This is true for other db's table partitioning capabilities as well, and they
still implement the feature.

Andreas

#11Tom Lane
tgl@sss.pgh.pa.us
In reply to: Zeugswetter Andreas SB SD (#10)
Re: Rules and Views

"Zeugswetter Andreas SB SD" <ZeugswetterA@spardat.at> writes:

Since I see a huge benefit in allowing conditional rules for a view,
I think it is worth finding a solution.

We do allow conditional rules for a view. You just have to write an
unconditional one too (which can be merely DO INSTEAD NOTHING).

regards, tom lane

#12Zeugswetter Andreas SB SD
ZeugswetterA@spardat.at
In reply to: Tom Lane (#11)
Re: Rules and Views

Since I see a huge benefit in allowing conditional rules for a view,
I think it is worth finding a solution.

We do allow conditional rules for a view. You just have to write an
unconditional one too (which can be merely DO INSTEAD NOTHING).
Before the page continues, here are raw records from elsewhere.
Computed values

compound  symmetry  system  measured  theory  remark  result
TiSi2N4  I-42d  -  -  DFT-PBEsol  -  calculated lowest direct bandgap 2.041 eV
AlAgMo3Nb3  Pmm2, No. 25  +1.2% axial strain in the [010] direction  -  PET-OMat-S (machine-learned potential)  -  volume 16.9 A^3/atom
CuPt-ordered AlGaAs2  -  -2.25% axial strain in the [0001] direction  -  GFN1-xTB (tight binding)  without LO-TO splitting  highest phonon wavenumber at q = 0 (without LO–TO splitting) 335 cm⁻¹
rocksalt indium nitride  -  constrained to the ZrN lattice  unstrained InN (P63mc): band gap 0.7 eV (approximate)  DFT-PBE  -  calculated lowest direct bandgap 1.109 eV
SnSi3CGe3  Pmm2, No. 25  -  -  DFT-PBEsol  -  volume 19.1 A^3/atom
SiGe  P-6m2, No. 187  -  -  MACE-MPA-0 (machine-learned potential)  -  second-order elastic constant C44 40.81 GPa
MgZnSn2O6  R3  +2.4% biaxial strain in the (0001) plane  -  rigid-ion Morse (force field)  -  volume 11.7 A^3/atom
BiPtBa  P213, No. 198  -  -  DFT-PBE  -  minimum optical phonon frequency ω_min at the Γ point (imaginary modes negative) 30.86 cm⁻¹
NiCo4Si10  R-3m, No. 166  -  -  DFT (LDA)  -  calculated energy gap 0.00 eV
ScTaO4  I41/a  -  -  DFT-PBE  doubtful: the cell is unstable against strain in DFT  second-order elastic constant C11 284.1 GPa; second-order elastic constant C12 159.7 GPa; second-order elastic constant C13 64.20 GPa; second-order elastic constant C33 212.8 GPa; second-order elastic constant C44 1.53 GPa
Ir3CoSi4  Pm, No. 6  -  -  DFT-PBEsol  -  DOS(E_F) 0.436 states/eV per atom
Mo2SeTe3  P3m1, No. 156  biaxially strained by -2.25% in the (0001) plane  -  DFT-PBE  -  electron effective mass 0.42 m0
CrHfCN  Cm  -  -  DFT-PBEsol  -  formation energy -0.86 eV/atom
MoIn2O6  P42/mnm, No. 136  -  -  DFT-PBE  -  formation energy -1.65 eV/atom
NbTa5C6  Pmmm, No. 47  -  -  DFT (LDA)  -  calculated energy gap 0.00 eV
PtVS2Se2  P2/m, No. 10  -  -  DFT (LDA)  -  total magnetic moment per atom 0.19 μB/atom
2H delafossite copper indium oxide  -  biaxially strained by +1.6% in the (11-20) plane  unstrained CuInO2 (R-3m): volume 13.60 Å³/atom (diffraction)  DFT-PBE  -  volume 14.5 A^3/atom
HZO  Pc, No. 7  biaxially strained by -0.5% in the (001) plane  -  DFT-PBE  -  volume 11.4 A^3/atom
LiFeCl4  Cmmm  -  -  DFT-PBE  not the ground state; doubtful  maximum local spin moment 3.859 μ_B
Co3Mn4LaO12  Im-3, No. 204  -  -  PBE+U  -  calculated E_g sampled on the k-grid (possibly larger than the full-zone gap, set to 0 when less than 0.1 eV) 0.00 eV
AlPbO2  P63/mmc  -  -  DFT (LDA)  -  electronic density of states near the Fermi level (within about 0.2 eV) 0.265 states/eV per atom
In2NAs  P-4m2, No. 115  -  -  DFT-PBEsol  -  avg. Fermi velocity v_F 2.731 10⁵ m/s
AlBNAs  P-6m2, No. 187  -  -  PBE+D3  -  bulk modulus 71 GPa
Ag2Sb8O21  C2/m, No. 12  -  -  LAK  doubtful: it includes the strain energy of another functional's geometry  formation energy -1.34 eV/atom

Hmm, but you cannot then trow an error, but that is prbbly a minor issue.
Good that we can do Table Partitioning :-)

Andreas

#13Curt Sampson
cjs@cynic.net
In reply to: Zeugswetter Andreas SB SD (#10)
Re: Rules and Views

On Wed, 31 Jul 2002, Zeugswetter Andreas SB SD wrote:

The utility is "Table Partitioning by expression".

Basically you have a union view like:
create view history as
select * from history2000 where yearcol=2000
union all
select * from history2001 where yearcol=2001

You want to be careful with this sort of stuff, since the query planner
sometimes won't do the view as efficiently as it would do the fully
specified equivalant query. I've posted about this here before.

cjs
--
Curt Sampson <cjs@cynic.net> +81 90 7737 2974 http://www.netbsd.org
Don't you know, in this new Dark Age, we're all light. --XTC

#14Tom Lane
tgl@sss.pgh.pa.us
In reply to: Curt Sampson (#13)
Re: Rules and Views

Curt Sampson <cjs@cynic.net> writes:

You want to be careful with this sort of stuff, since the query planner
sometimes won't do the view as efficiently as it would do the fully
specified equivalant query. I've posted about this here before.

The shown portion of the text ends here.